The experimental procedure is shown in Fig. 5. In each trial, four randomly selected distinct consonants were first presented to the participants for 3000 ms. Participants were instructed to repeat this string of consonants aloud throughout the trial. After a 500-ms inter-stimulus interval, the sample stimulus was presented in the center of the screen for 1000 ms, followed by a 1000 ms retention interval. Finally, the test stimulus was presented (in the same location but rotated 10 degrees clockwise or counterclockwise from the sample stimulus, to minimize any memory contributions from similar retinotopic or afterimage-based representations) until the participant responded or until 3000 ms at which time the trial timed out. Participants responded by pressing one of two keys (“1” for different, “9” for same) on a standard keyboard for the visual working memory task and were given immediate feedback on their answer. On 20% of trials, they were prompted to report the string of consonants they had been repeating. On these trials, a box appeared in the center of the screen and participants typed the letters and again were given immediate feedback.

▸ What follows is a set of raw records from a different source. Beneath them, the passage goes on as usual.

These calculated values have been blurred a little, so none is exact

At the approximate DFT-HSE06 level, the carbon–boron complex (C(i)–B(C)) in 4H-SiC in No. 186 (remark: B_C–C_i(+1) has rearranged away from the named sites) shows a binding energy (positive if they attract) (Fermi level at mid-gap) of 2.95 eV. At the approximate DFT-HSE06 level, C on N's site next to Si on B's site in BN in F-43m shows a binding energy (positive if they attract) (Fermi level at the conduction band's bottom) of 0.3 eV. According to approximate DFT-HSE06, the niobium–carbon complex (Nb(Hf)–C(O)) in monoclinic HfO2 has a transition level above valence band (+2/-1) of 2.35 eV. According to approximate DFT-HSE06, the fluorine–iron complex (F(i)–Fe(Ga)) in alpha-GaN (remark: Fe_Ga–F_i(+1) can rearrange into a lower defect; Fe_Ga–F_i can rearrange into a lower defect) has a transition level above valence band (+1/0) of 0.47 eV. According to approximate DFT-HSE06, Cl on O's site next to Ta on Zr's site in monoclinic ZrO2 in P21/c has a binding energy (positive if they attract) (Cl_O(+1) + Ta_Zr(0) → Cl_O–Ta_Zr(+1)) of 0.48 eV. According to approximate DFT-HSE06, the nitrogen–molybdenum complex (N(O)–Mo(In)) in c-In2O3 (remark: the host may rearrange around Mo_In–N_O(+7); Mo_In–N_O(+7) may not be converged) has a binding energy (positive if they attract) (Mo_In(+3) + N_O(+4) → Mo_In–N_O(+7)) of -3.4 eV. At the approximate DFT-HSE06 level, the sodium–carbon complex (Na(i)–C(Si)) in diamond cubic Si in No. 227 (remark: the host may rearrange around C_Si–Na_i(-1)) shows a transition level below conduction band (+1/-1) of 0.19 eV. At the approximate DFT-HSE06 level, the hydrogen–boron complex (H(i)–B(Ge)) in zinc-blende SiGe in No. 216 (an ordered alloy) shows a transition level above valence band (0/-2) of 1 eV. According to approximate DFT-HSE06, zirconium hopping between interstitial positions in Cd1 Te1 in No. 216 (zinc-blende, q=+4) has a migration barrier (in all three dimensions) of 1.91 eV. According to approximate DFT-HSE06, tin hopping between interstitial positions in Al2 O3 in No. 167 (corundum, q=0) (remark: In r2SCAN a form with the displaced host atom further from the guest, or the host further rearranged, lies up to 0.4 eV below the lowest compact form) has a migration barrier (in all three dimensions) of 2.28 eV. According to approximate DFT-HSE06, the zinc–lithium complex (Zn(Ga)–Li(Ga)) in beta-Ga2O3 in No. 12 (remark: the host may rearrange around Li_Ga–Zn_Ga(+1)) has a transition level above valence band (+1/0) of 1.53 eV. According to approximate DFT-HSE06, Sr on La's site next to a vacancy of La in hexagonal La2O3 in P-3m1 (remark: the host may rearrange around Sr_La–v_La(-2)) has a transition level above valence band (-2/-4) of 1.57 eV. At the approximate DFT-HSE06 level, the boron–arsenic complex (B(Ga)–As(Ga)) in zinc-blende GaAs in No. 216 shows a transition level below conduction band (+1/0) of 0.55 eV. According to approximate DFT-HSE06, tantalum hopping between interstitial positions in Se1 Zn1 in No. 216 (zinc-blende, q=+2, unpaired electrons: 3) (remark: If the spin changes on the way, to 1 unpaired electrons, the barrier in r2SCAN could be as low as 1.30 eV) has a migration barrier (in all three dimensions) of 1.6 eV. At the approximate DFT-r2SCAN level, Li migration by the vacancy mechanism in MgO in Fm-3m (rock-salt, on Mg's site, paired with a vacancy of Mg, charge -3) (remark: The guest and the vacancy have formal charges of one sign, so they may repel, and be kept together only by the definition) shows a migration barrier (in all three dimensions) of 1.25 eV. According to approximate DFT-HSE06, Y on Al's site next to Zn on Al's site in wurtzite AlN in P63mc has a binding energy (positive if they attract) (between neutral defects) of 0.55 eV. According to approximate DFT-HSE06, the hydrogen–vacancy complex (H(i)–v(C)) in diamond (C) has a binding energy (positive if they attract) (between neutral defects) of 6.2 eV. According to approximate DFT-r2SCAN, magnesium hopping between interstitial positions in Cu2 O1 in No. 224 (cuprite, q=+2) (remark: The lowest form's or the saddle's largest moves, in the smaller cell and then in HSE06, add up to over 0.8 Å, so HSE06's value is less sure) has a migration barrier (in all three dimensions) of 0.17 eV. At the approximate DFT-HSE06 level, the fluorine–fluorine complex (F(S)–F(S)) in 2H-MoS2 in No. 194 shows a binding energy (positive if they attract) (F_S(-1) + F_S(0) → F_S–F_S(-1)) of 0.18 eV. According to approximate DFT-r2SCAN, Li migration by the interstitial mechanism in BeO in P63mc (wurtzite, charge +1) has a migration barrier (within the (0 0 1) plane) of 1.29 eV. According to approximate DFT-HSE06, Zn on Sn's site next to interstitial H in rutile SnO2 in P42/mnm has a binding energy (positive if they attract) (Zn_Sn(-2) + H_i(+1) → Zn_Sn–H_i(-1)) of 1.24 eV. At the approximate DFT-HSE06 level, As on Si's site next to Zr on Si's site in alpha-quartz SiO2 in P3221 shows a binding energy (positive if they attract) (As_Si(+1) + Zr_Si(0) → As_Si–Zr_Si(+1)) of 0.31 eV. At the approximate DFT-HSE06 level, a vacancy of N next to a vacancy of Si in β-Si3N4 in P63/m (remark: v_Si can rearrange into a lower defect) shows a binding energy (positive if they attract) (v_N(+1) + v_Si(0) → v_N–v_Si(+1)) of 3.57 eV. According to approximate DFT-HSE06, Al on Si's site next to B on Si's site in Si2N2O in Cmc21 has a binding energy (positive if they attract) (Fermi level at mid-gap) of -0.75 eV. At the approximate DFT-HSE06 level, Ga on Zn's site next to N on O's site in InGaZnO4 in P2/m (an ordered alloy) shows a binding energy (positive if they attract) (Fermi level at mid-gap) of -0.1 eV. At the approximate DFT-HSE06 level, Sn on Ge's site next to interstitial F in diamond-cubic Ge in Fd-3m shows a binding energy (positive if they attract) (Sn_Ge(0) + F_i(-1) → Sn_Ge–F_i(-1)) of -0.08 eV. At the approximate DFT-HSE06 level, the silicon–copper complex (Si(Zn)–Cu(Zn)) in wurtzite ZnO in No. 186 shows a transition level above valence band (+2/+1) of 1.29 eV. At the approximate DFT-HSE06 level, the lanthanum–lanthanum complex (La(Hf)–La(Hf)) in Hf1 O4 Zr1 in No. 7 (an ordered alloy) (remark: La_Hf–La_Hf(-2) can rearrange into a lower defect; La_Hf–La_Hf can rearrange into a lower defect) shows a binding energy (positive if they attract) (Fermi level at mid-gap) of -0.32 eV.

Estimated by a model fitted to DFT

Calculations on Au on Ge's site next to Sb on Ge's site in diamond-cubic Ge (Fd-3m) with ML-estimated HSE06 (remark: shallow levels aren't counted) yield a (0/-) defect level above the top of the valence band of 0.4 eV.
Calculations on F on O's site next to interstitial Cr in α-quartz SiO2 (P3221) with surrogate HSE06 (remark: shallow levels aren't counted) yield a (0/-) defect level above the top of the valence band of 6.04 eV.
With estimated HSE06, we obtain for the Fe$_\text{Al}$–Cl$_\text{i}$ center in zinc-blende aluminum arsenide (remark: shallow levels aren't counted) a (+/0) defect level above the top of the valence band of 0.5 eV.
Calculations on the As$_\text{N}$–Si$_\text{N}$ center in wurtzite aluminum nitride with ML-predicted HSE06 (remark: shallow levels aren't counted) yield a (3+/2+) defect level above the top of the valence band of 1.11 eV.
Calculations on the Ga$_\text{Ge}$–Ti$_\text{Ge}$ center in alpha-quartz germania with ML-estimated HSE06 (remark: shallow levels aren't counted) yield a (+/0) defect level above the top of the valence band of 0.57 eV.
With ML-HSE06, we obtain for the P$_\text{B}$–Na$_\text{i}$ center in cubic boron arsenide (F$\bar{4}$3m, No. 216) (remark: shallow levels aren't counted) a (0/-) defect level above the top of the valence band of 1.78 eV.
With ML-estimated HSE06, we obtain for the Br$_\text{O}$–Sn$_\text{Hf}$ center in monoclinic hafnia (remark: shallow levels aren't counted) a (3+/+) defect level above the top of the valence band of 0.68 eV.
With surrogate HSE06, we obtain for the Hf$_\text{Zr}$–Sn$_\text{Zr}$ center in m-zirconium dioxide (remark: shallow levels aren't counted) a (0/2-) defect level above the top of the valence band of 4.18 eV.
With estimated HSE06, we obtain for a copper-for-zinc substitution adjacent to a boron-for-zinc substitution in sphalerite ZnTe (remark: shallow levels aren't counted) a (+/0) defect level above the top of the valence band of 0.07 eV.
With estimated HSE06, we obtain for the Hf$_\text{In}$–v$_\text{P}$ center in cubic indium(III) phosphide (F$\bar{4}$3m, No. 216) (remark: shallow levels aren't counted) a (2+/0) defect level above the top of the valence band of 0.73 eV.
Calculations on the B$_\text{Si}$–Pd$_\text{Si}$ center in zinc-blende Si$_{0.5}$Ge$_{0.5}$ (atomically ordered alloy) with estimated HSE06 (remark: shallow levels aren't counted) yield a (-/2-) defect level above the top of the valence band of 0.77 eV.
Calculations on the Cd$_\text{Hf}$–In$_\text{Hf}$ center in monoclinic ordered Hf$_{0.5}$Zr$_{0.5}$O$_{2}$ (Pc, No. 7) (atomically ordered alloy) with surrogate HSE06 (remark: shallow levels aren't counted) yield a (0/-) defect level above the top of the valence band of 0.88 eV.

Estimated by a model fitted to DFT

ML-estimated r²SCAN+rVV10 run on cubic VIr3(100) on a cubic MgO(100) substrate (remark: this method failed a lab check: work of separation) finished: work of separation W_sep = 1.2 J m-2
ML-estimated r²SCAN+rVV10 run on cubic CeO2(111) on a trigonal La2O3(01-11) substrate finished: work of separation W_sep = 1.61 J m-2
ML-estimated r²SCAN+rVV10 run on cubic Ti3AlN(110) on an orthorhombic CaCl2(110) substrate (remark: this method failed a lab check: work of separation) finished: work of separation W_sep = 0.79 J m-2
ML-estimated r²SCAN+rVV10 run on orthorhombic BaBr2(001) on a hexagonal LaSeF(0001) substrate finished: work of separation W_sep = 0.56 J m-2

Machine-learning estimates, not calculations

| formula | symmetry | case | theory | remark | result |
|---|---|---|---|---|---|
| monoclinic zirconia | - | Cu_i–F_O | estimated HSE06 | - | pairing energy for F_O (q = 0) + Cu_i (q = -1) + e⁻ → (F_O–Cu_i) (q = -2) (isolated defects minus complex) 0.5 eV |
| theta-alumina | - | Mn_Al–Ga_Al | ML-predicted HSE06 | - | pairing energy for Ga_Al (q = 0) + Mn_Al (q = +1) → (Ga_Al–Mn_Al) (q = +1) (isolated defects minus complex) -0.01 eV |
| wurtzite gallium nitride | - | C_i–O_N | surrogate HSE06 | shallow levels aren't counted | (3+/2+) CTL above the VBM 0.36 eV |
| disilicon dinitride oxide | No. 36 | Li_Si–Cd_Si | estimated HSE06 | shallow levels aren't counted | (2-/3-) CTL below the CBM 3.39 eV |
| beta-gallium oxide | No. 12 | Si_O–Li_Ga | ML-predicted HSE06 | shallow levels aren't counted | (2+/0) CTL above the VBM 3.22 eV |
| β-silicon nitride | No. 176 | V_Si–Li_Si | ML-estimated HSE06 | - | pairing energy for Li_Si (q = -1) + V_Si (q = -2) → (Li_Si–V_Si) (q = -3) (isolated defects minus complex) 0.49 eV |
| 3C-silicon carbide | No. 216 | Na_Si–B_Si | surrogate HSE06 | - | pairing energy for B_Si (q = -1) + Na_Si (q = 0) → (B_Si–Na_Si) (q = -1) (isolated defects minus complex) 1.02 eV |
| wurtzite beryllium oxide | - | interstitial ruthenium (Ru_i) diffusion, q = 0 | estimated HSE06 | - | migration barrier 1.37 eV |
| GaSb | F-43m | Br migration by the interstitial mechanism, zinc-blende, charge +1 | ML-r2SCAN | - | migration barrier 1.06 eV |
| zinc-blende GaAs | F-43m | B on Ga's site next to La on Ga's site | ML-predicted HSE06 | - | pairing energy for neutral pair from neutral constituents (isolated defects minus complex) 0.28 eV |
| bixbyite scandium oxide | - | interstitial copper (Cu_i) diffusion, q = +1 | ML-predicted r2SCAN | - | migration barrier 0.83 eV |
| cuprite cuprous oxide | - | interstitial niobium (Nb_i) diffusion, q = +4 | ML-estimated r2SCAN | - | migration barrier 0.9 eV |
| bcc molybdenum | - | diffusion of molybdenum-site indium via molybdenum vacancies | surrogate r2SCAN | - | migration barrier 1.68 eV |
| CuAu-type InGaAs2 | - | Sc_Ga–Cd_In, ordered alloy | ML-estimated HSE06 | - | pairing energy for Cd_In (q = -1) + Sc_Ga (q = 0) → (Cd_In–Sc_Ga) (q = -1) (isolated defects minus complex) 0 eV |
| silicon-I | - | Bi_Si–Ag_Si | estimated HSE06 | - | pairing energy for E_F at the VBM (isolated defects minus complex) 0.22 eV |
| monoclinic hafnium oxide | No. 14 | O_Hf–Ba_Hf | ML-estimated HSE06 | - | pairing energy for Ba_Hf (q = -2) + O_Hf (q = 0) → (Ba_Hf–O_Hf) (q = -2) (isolated defects minus complex) 1.62 eV |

After completing the experimental task, participants were administered spatial ability measures (see Additional file 1) and an online questionnaire, which asked questions about strategies used to complete the structure comparison task and demographics.^{Footnote 2}

Results and discussion

Accuracy as a function of structural dimensionality, number of parts and target stimulus change is shown in Table 1. In all experiments in this study (see Tables 1, 2), participants had a positive response bias in all conditions, so additional analyses were conducted using d' (graphed in Figs. 6, 8, 10) as a measure of performance (see Additional file 1 for response times for all experiments).

Table 1 Means (standard errors in parentheses) for measures of accuracy Experiment 1a and 1b

Full size table

Table 2 Means (standard errors in parentheses) for measures of accuracy for Experiments 2a and 2b

Full size table

A 3 (number of parts: 4, 6, 8) \(\times\) 3 (structural dimensionality: 1D, 2D, 3D) repeated-measures ANOVA on d’ found a large significant main effect of number of parts, F(2, 400) = 137.25, p < 0.001, η_p² = 0.41, no significant main effect of structural dimensionality, p = 0.20, and no significant interaction p = 0.23 (see Fig. 6). Notably, the Bayes Factor (BF₁₀) for structural dimensionality was 0.059, indicating strong evidence that structural dimensionality had no effect, a result that is consistent with Stieff et al. (2020).

In sum, Experiment 1a showed that working memory capacity for our object-like stimuli was similar to working memory limits for simpler displays, in that sensitivity to a change decreased with more units in the structure. Moreover, we found that structural dimensionality, which is irrelevant to a color change, did not affect sensitivity. The Bayes Factor strongly supports the null hypothesis and there was no evidence for the alternative (configural) hypothesis.

Experiment 1b

Experiment 1b directly compared the decline in sensitivity with more parts of a 3D multipart object to the decline in sensitivity with more isolated elements in a 2D display (typically used in visual working memory tasks). In this study, the same participants performed a change detection task with these two types of displays. We did not attempt to control other stimulus properties and the two types of stimuli varied in both structural dimensionality (the number of dimensions into which they extend) and object dimensionality (2D squares vs. 3D cubes).